QUOTE(wodenus @ Sep 3 2014, 07:14 AM)
Okay now assume two fund managers, one which is good, and one which is not so good. Fund manager A loses money in a bull run, fund manager B makes money. So it would follow that fund A's value drops in a bull run, and fund B's value goes up.
So now following VCA, you will be throwing more money at fund A and less money at fund B. If everyone does that, the funds which perform the worst, will have the most funding. Does that make sense to you?
Now assume that there's a market downturn, and fund A loses even more money, while fund B, because of superior stock-picking skills, manage to make even more money. The result of this is.. fund B is again punished for being really good, while loser fund B gets even more money. Again, this makes no sense.
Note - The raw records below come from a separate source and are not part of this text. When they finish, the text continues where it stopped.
PdTa2Se5 (Cmcm)

The starting structure is that of Ta2NiS5 (Cmcm), with Ni replaced by Pd and S replaced by Se.

Method
Structure relaxed by PBE+D3(BJ) in a DFT program. Relaxed separately: r2SCAN+D3(BJ).

Computing times, on virtual CPUs of a shared Intel Xeon (Granite Rapids) server
Method | k-points | One run
PBE+D3(BJ) | 10×10×2 | 1.7 min on 8 CPUs
r2SCAN+D3(BJ) | 10×10×2 | 68 s on 12 CPUs
One run is the wall time to compute the 16-atom cell from scratch, at fixed geometry with those k-points, plus any analysis of its bands, orbitals and charges, which differs between methods.

The density of states is a broadened average over interpolated bands, and can be 20% or more from the value at the Fermi level itself.

Properties
Property | PBE+D3(BJ) | r2SCAN+D3(BJ)
Formation energy (eV/atom) | −0.665 | −0.787
Volume per atom (Å³) | 22.10 | 22.89
Density of states within 0.4 eV of E_F (states/eV per atom) | 0.25 | 0.18

It has no band gap in PBE+D3(BJ), and the states at the Fermi level are mainly Ta d and Se p.

Structure
{"space_group": "Cmcm (No. 63)", "abc_angstrom": [3.495, 12.847, 15.746], "angles": [90, 90, 90], "sites": [["Se", "4c", 0, 0.3183, 0.25], ["Se", "8f", 0, 0.1546, 0.5546], ["Se", "8f", 0, 0.5621, 0.1212], ["Pd", "4c", 0, 0.6746, 0.25], ["Ta", "8f", 0, 0.2082, 0.109]]}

Tetragonal Sc6YN7 from first principles

Sc6YN7 was derived from Sc6InN7 (I4/mmm; itself made from ScN by substitution) by replacing In by Y.

The geometry is from HSE06 (our DFT code, 420 eV cutoff) under symmetry constraints. Values from r2SCAN (our DFT code), r2SCAN+SOC (our DFT code) and the machine-learned potential PET-OMAD-S follow a separate relaxation.

Computing times, on virtual CPUs of a shared AMD EPYC server
Method | k-points | One run
HSE06 (our DFT code) | 9×9×9 | 48 s on 16 CPUs
r2SCAN (our DFT code) | 9×9×9 | 81 s on 1 CPU
r2SCAN+SOC (our DFT code) | 9×9×9 | 1.9 min on 2 CPUs
PET-OMAD-S | n/a | under 1 s on 1 CPU
One run is the wall time to compute the 14-atom cell from scratch, at fixed geometry with those k-points, plus any analysis of its bands, orbitals and charges, which differs between methods.

Property | HSE06 | r2SCAN | r2SCAN+SOC | PET-OMAD-S
Band gap (eV) | 0.88 | 0.29 | 0.27 | n/a
Formation energy (eV/atom) | −2.020 | −2.125 | −2.125 | −2.035
Volume per atom (Å³) | 11.82 | 11.90 | 11.90 | 11.64
Bulk modulus (GPa) | n/a | n/a | n/a | 194
Shear modulus (GPa) | n/a | n/a | n/a | 155
Debye temperature from elasticity (K) | n/a | n/a | n/a | 835

Local-orbital LDA in the program CP2K disagrees on the band gap, giving 0.00 eV. N12 typically makes a semiconductor's gap 0.9 eV too narrow. N12 in the program VASP disagrees on the band gap, giving 0.00 eV.

At 0 K, PBEsol in our DFT code finds no imaginary vibration at the zone centre.

The crystal is tetragonal (I4/mmm). Its primitive cell in POSCAR format:
Sc6YN7
1.0
0 -3.2268 0
-3.2268 0 0
1.6134 -1.6134 -15.8973
N Sc Y
7 6 1
Direct
0.7151 0.2849 0.5699
0.1449 0.8551 0.7102
0.5758 0.4242 0.8485
0 0 0
0.4242 0.5758 0.1515
0.8551 0.1449 0.2898
0.2849 0.7151 0.4301
0.785 0.215 0.43
0.215 0.785 0.57
0.6451 0.3549 0.7099
0.0754 0.9246 0.8492
0.9246 0.0754 0.1508
0.3549 0.6451 0.2901
0.5 0.5 0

FrAlGe (P4/nmm)

The starting structure is a guess, made by putting other elements into another crystal's structure, with its cell estimated from like compounds, by learned potentials and a fit to DFT's volumes.

VASP relaxed the cell in r2SCAN, with PBE PAW potentials (Al, Ge_d, Fr_sv), a 500 eV cutoff, Gaussian smearing of 0.1 eV. A copy was also relaxed with PBEsol (VASP) and the machine-learned potential PET-MAD-S 1.6.

Computing times, on virtual CPUs of a shared Intel Xeon server
Method | k-points | One run
r2SCAN (VASP) | 9×9×4 | 2.8 min on 2 CPUs
PBEsol (VASP) | 9×9×4 | 3.6 min on 1 CPU
TASK (VASP) | 9×9×4 | 6.3 min on 1 CPU
HSE06 (VASP) | 8×8×4 | 13 min on 16 CPUs
PET-MAD-S 1.6 | n/a | under 1 s on 1 CPU
One run is the wall time to compute the 6-atom cell from scratch, at fixed geometry with those k-points, plus any analysis of its bands, orbitals and charges, which differs between methods. HSE06 (VASP) takes its exact exchange from every second k-point along each axis.

The density of states is a broadened average over interpolated bands, and can be 20% or more from the value at the Fermi level itself.

Tetragonal, P4/nmm (No. 129, origin choice 1), with a = 4.342 Å, c = 10.077 Å
Al 2a (0, 0, 0)
Ge 2c (0, 1/2, 0.1478)
Fr 2c (1/2, 0, 0.3362)

At 0 K, PBEsol finds no imaginary vibration at the zone centre, though PET-MAD-S 1.6 finds almost no stiffness against one strain.

Formation energy (eV/atom): r2SCAN gives −0.203, PBEsol gives −0.166, PET-MAD-S 1.6 gives −0.245
Volume per atom (Å³): r2SCAN gives 31.66, PBEsol gives 30.44, PET-MAD-S 1.6 gives 35.78
Bulk modulus (GPa): PBEsol gives 13
Density of states at E_F (states/eV per atom): r2SCAN gives 0.10, PBEsol gives 0.13
Shear modulus (GPa): PBEsol gives 12
Debye temperature from elasticity (K): PBEsol gives 149
Highest phonon at Γ (cm⁻¹): PBEsol gives 303, PET-MAD-S 1.6 gives 312

It has no band gap in r2SCAN, and the states at the Fermi level are mainly Ge p. It has none in HSE06 either.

Crystal record: PbMgZn2Te4 (P3m1)

PbMgZn2Te4 was derived from PbCdZn2Se4 (P3m1; itself made from CdSe by substitution) by replacing Cd by Be, then replacing Se by Te, then replacing Be by Mg.

VASP relaxed the cell in HSE06, with PBE PAW potentials (Mg, Zn, Te_GW, Pb_d), a 450 eV cutoff, Gaussian smearing of 0.02 eV, 25% exact exchange screened at 0.2 1/Å, and energies, forces and stresses corrected to twice the k-points along each axis by r2SCAN's change. A copy was also relaxed with r2SCAN (VASP) and the machine-learned potential PET-MAD-S 1.6.

Computing times, on virtual CPUs of a shared Intel Xeon server
Method | k-points | One run
HSE06 (VASP) | 3×3×1 | not given
r2SCAN (VASP) | 7×7×2 | not given
r2SCAN+D3(BJ) (GPAW) | 7×7×2 | 14 min on 4 CPUs
HSE12 (VASP) | 4×4×1 | not given
PET-MAD-S 1.6 | n/a | under 1 s on 1 CPU
One run is the wall time to compute the 8-atom cell from scratch, at fixed geometry with those k-points, plus any analysis of its bands, orbitals and charges, which differs between methods. Semilocal runs correct the energies, forces and stresses of HSE06 (VASP) and HSE12 (VASP) for a coarse k-mesh, and a single run's time leaves them out.

A machine-learned potential finds that this structure, once disturbed, distorts and gains at least 32 meV per atom. Spin-orbit coupling is left out of the properties listed below, though the crystal holds Pb and Te. Optical values are for the mean permittivity over polarisations, from direct transitions, broadened by 0.1 eV or more, and lack excitons, local fields and phonons. They have a k-mesh of their own (10×10×4), which can leave them a few per cent off. For HSE06 they come from its own bands, often on a coarser mesh. In tests on transparent crystals, the index at 589 nm was typically 11% too high in PBEsol and 6% too high in r2SCAN, and 3 or 4% off with the hybrid HSE06. The HSE06 k-mesh is coarse, which can put its gap about 0.1 eV off.

The crystal is trigonal (P3m1). Its primitive cell in fractional coordinates:
a, b, c = 4.449, 4.449, 15.89 Å; α, β, γ = 90°, 90°, 120°
Zn 0 0 0.2758
Zn 0.6667 0.3333 0.4966
Te 0 0 0.4465
Te 0.6667 0.3333 0.2232
Te 0 0 0.906
Te 0.6667 0.3333 0.6677
Mg 0 0 0.7268
Pb 0.6667 0.3333 0.0091

Method | Band gap (eV) | Formation energy (eV/atom) | Volume per atom (Å³) | Reflectance at 589 nm (%)
HSE06 | 1.64 | −0.591 | 34.05 | 28.3
r2SCAN | 1.28 | −0.577 | 33.81 | 26.3
PET-MAD-S 1.6 | n/a | −0.600 | 33.75 | n/a

In HSE06 the gap is indirect. LDA in the program GPAW disagrees on the formation energy, giving −0.382 eV/atom. PBEsol in the program VASP disagrees on the formation energy, giving −0.393 eV/atom.

At 0 K, PBEsol in the program VASP finds a vibration that is very soft or unstable.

The reason va works for individual stocks is that stocks can be overvalued. There's only one counter, and if it becomes overvalued, it becomes overvalued. It is not a fund. A fund has a cash component. Unless it is a passive index fund, it needs more money to chase more prospects.
Suppose I told you this, that I want to make 10k profit only this month. So if you are my sales person, the more money you make for me, the less I am going to pay you. The day you make 10k, I am going to totally stop paying you. And somehow you think this is a good idea.
Your method above hinges only on alpha generated by THE fund manager.
VCA, DCA & other mechanical "no fear / no greed" method is not hinging on THE fund manager but on the logic of buying more (whether units or value) when low, and not buying too much (or even selling/rebalancing) when high.
If U choose to compare that way, might as well compare your method VS asset and sub-asset allocation right?
Different roads to the same goals - gains.
BTW, in reality - looking for THE fund manager(s) to generate superb alphas, how many is there + how much "one is willing to bet on that horse"
VS
using mechanical "no fear / no greed", one just plods along.
Of course, why not marry them both?
eg. 60% mechanical, 40% picking?
just like some folks doing ETF / mutual funds AND stock picking (and/or trading).
Reason: when trading or stock picking - usually one doesn't "sai lang" and go whole hog in. Position sizing is used to control exposure and pontential blow-ups VS potential returns).